People v Kowlessar
2011 NY Slip Op 01536 [82 AD3d 417]
March 1, 2011
Appellate Division, First Department
Published by New York State Law Reporting Bureau pursuant to Judiciary Law § 431.
As corrected through Wednesday, May 11, 2011


The People of the State of New York, Respondent,
v
Mohan Kowlessar, Appellant.

[*1] Sullivan & Brill, LLP, New York (Steven Brill of counsel), for appellant.

Robert T. Johnson, District Attorney, Bronx (T. Charles Won of counsel), for respondent.

Judgment, Supreme Court, Bronx County (John W. Carter, J.), rendered March 19, 2009, convicting defendant, after a jury trial, of four counts of sexual abuse in the first degree, and sentencing him to an aggregate term of 12 years, unanimously affirmed.

Defendant's arguments concerning the People's summation are unpreserved and we decline to review them in the interest of justice. As an alternative holding, we also reject them on the merits. The prosecutor had a sufficient basis on which to comment on defendant's failure to call his brother to corroborate his own testimony, and this comment did not improperly shift the burden of proof.

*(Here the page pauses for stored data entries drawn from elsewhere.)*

Relaxed structures from a DFT study of interstitial O at the (110) twin boundary in MnP-type NiSi

They can include metastable forms and reference structures, such as a clean host or a free molecule. Learned potentials proposed many of the starting structures, and made any amorphous part.

A bicrystal and its third vector (Ni72OSi72), relaxed in r2SCAN:
145
Lattice="5.5689 6.1081 0.001 -5.5689 6.1081 -0.0017 0.0061 -0.0014 25.1228" pbc="T T T"
Ni -0.311 5.522 0.004
Ni -0.314 11.638 0.007
Si -0.962 3.301 0.403
Si -0.963 9.417 0.415
Si -1.763 7 0.965
Si 3.801 7.005 0.98
Ni 0.385 1.612 1.34
Ni -2.46 4.823 1.301
Ni 3.114 4.826 1.309
Ni 0.387 7.722 1.331
Si -4.621 5.462 1.929
Si 0.959 5.467 1.922
Si 1.892 3.076 2.242
Si 1.886 9.184 2.238
Ni -0.347 3.76 2.715
Ni -0.347 9.865 2.741
Ni -3.113 6.891 2.86
Ni 2.457 6.898 2.875
Si -0.907 1.538 3.274
Si -0.914 7.634 3.252
Si -1.842 5.167 3.637
Si 3.725 5.17 3.645
Ni 0.35 5.917 4.147
Ni -2.445 2.948 4.189
Ni -5.224 5.923 4.163
Ni -2.439 9.056 4.202
Si 0.951 3.664 4.632
Si 0.942 9.788 4.661
Si -3.713 7.345 5.079
Si 1.865 7.338 5.098
Ni -0.334 1.968 5.525
Ni -0.375 8.091 5.476
Ni -3.119 5.095 5.576
Ni 2.456 5.084 5.585
Si -0.909 5.805 6.065
Si 4.656 5.799 6.094
Si -1.838 3.374 6.442
Si -1.856 9.478 6.511
Ni 0.353 4.07 6.912
Ni -2.433 7.216 6.984
Ni 3.153 7.195 7.008
Ni 0.314 10.187 7.037
Si 0.883 8.015 7.313
Si 0.917 1.815 7.441
Si 1.879 5.433 7.869
Si -3.669 5.475 7.91
Ni -0.35 6.109 8.307
Ni 2.512 9.421 8.344
Ni 2.399 3.225 8.382
Ni 5.285 6.197 8.365
Si -0.871 3.954 8.902
Si -0.852 10.067 9.043
Ni 1.71 7.298 9.149
Si -2.092 7.428 9.208
Si 3.841 7.625 9.314
Ni 0.38 2.201 9.72
O -0.803 8.449 9.825
Ni -2.398 5.302 9.935
Ni 3.181 5.327 9.862
Si -4.634 6.014 10.347
Si 0.845 5.926 10.53
Si 1.799 9.6 10.565
Si 1.857 3.645 10.655
Ni -0.331 4.224 11.311
Ni -3.172 7.488 11.284
Ni 2.461 7.477 11.421
Ni -0.207 10.501 11.425
Si -0.993 2.091 11.645
Si -1.017 8.315 11.586
Si -1.78 5.846 12.184
Si 3.797 5.821 12.227
Ni 0.348 0.567 12.638
Ni -2.438 3.64 12.556
Ni 3.107 3.626 12.589
Ni 0.304 6.722 12.618
Si 0.999 8.935 12.909
Si 0.969 2.798 13.011
Si -3.785 5.195 13.554
Si 1.776 5.229 13.568
Ni -0.367 4.514 13.936
Ni -3.112 7.392 13.928
Ni 2.462 7.412 13.94
Ni -0.381 10.628 13.962
Si -0.963 6.759 14.533
Si 4.628 6.778 14.544
Si -1.87 3.053 14.826
Si -1.883 9.15 14.833
Ni 0.361 2.368 15.344
Ni 0.353 8.468 15.28
Ni -2.453 5.323 15.463
Ni 3.121 5.336 15.465
Si 0.918 4.594 15.873
Si 0.913 10.693 15.875
Si -3.706 7.064 16.243
Si 1.85 7.069 16.231
Ni 2.456 3.186 16.795
Ni -0.337 6.31 16.757
Ni 5.236 6.311 16.764
Ni 2.45 9.289 16.783
Si -0.932 2.457 17.249
Si -0.92 8.564 17.228
Si -1.849 4.889 17.686
Si 3.727 4.888 17.688
Ni 0.351 4.155 18.127
Ni 0.354 10.265 18.128
Ni -2.431 7.148 18.179
Ni 3.13 7.147 18.173
Si -4.629 6.428 18.669
Si 0.936 6.428 18.662
Si 1.871 2.757 19.057
Si 1.87 8.866 19.054
Ni -0.325 2.038 19.548
Ni -0.326 8.145 19.542
Ni -3.115 5.027 19.6
Ni 2.454 5.026 19.594
Si -0.919 4.294 20.036
Si -0.917 10.403 20.036
Si -1.829 6.726 20.478
Si 3.738 6.725 20.476
Ni -5.214 6.001 20.932
Ni 0.354 6.002 20.927
Ni -2.429 2.873 20.962
Ni -2.427 8.982 20.963
Si 0.945 2.116 21.494
Si 0.943 8.226 21.489
Si -3.681 4.59 21.854
Si 1.889 4.592 21.851
Ni -0.318 3.848 22.259
Ni -0.318 9.958 22.263
Ni -3.121 6.817 22.393
Ni 2.448 6.819 22.393
Si -0.886 6.136 22.883
Si 4.683 6.137 22.888
Si -1.821 2.415 23.191
Si -1.82 8.522 23.194
Ni 0.337 1.777 23.824
Ni -2.388 4.671 23.786
Ni 3.182 4.67 23.787
Ni 0.338 7.884 23.819
Si 1.038 3.95 24.147
Si 1.034 10.061 24.153
Si -3.74 6.361 24.713
Si 1.833 6.362 24.71
Ni -3.083 8.578 25.116
Ni 2.485 8.581 25.113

Defendant's brother was an available and presumably favorable witness who could have provided material, noncumulative testimony (see People v Cochran, 29 AD3d 365 [2006], lv denied 7 NY3d 787 [2006]). The remaining summation remarks challenged on appeal were permissible comments on the evidence and responses to the defendant's summation (see People v Overlee, 236 AD2d 133 [1997], lv denied 91 NY2d 976 [1998]; People v D'Alessandro, 184 AD2d 114, 118-119 [1992], lv denied 81 NY2d 884 [1993]).

Defendant did not preserve his challenge to the proficiency of the official court interpreter at trial who translated the victim's testimony, and we decline to review it in the interest of justice. As an alternative holding, we find the record establishes that the interpreter provided an adequate translation of the testimony. While there were occasional difficulties in translation, [*2]they were sufficiently rectified so that the victim's testimony was properly presented to the jury (see e.g. People v Watkins, 12 AD3d 165 [2004], lv denied 4 NY3d 836 [2005]; People v Nedal, 198 AD2d 42 [1993]). Concur—Mazzarelli, J.P., Friedman, Catterson, Manzanet-Daniels and RomÁn, JJ.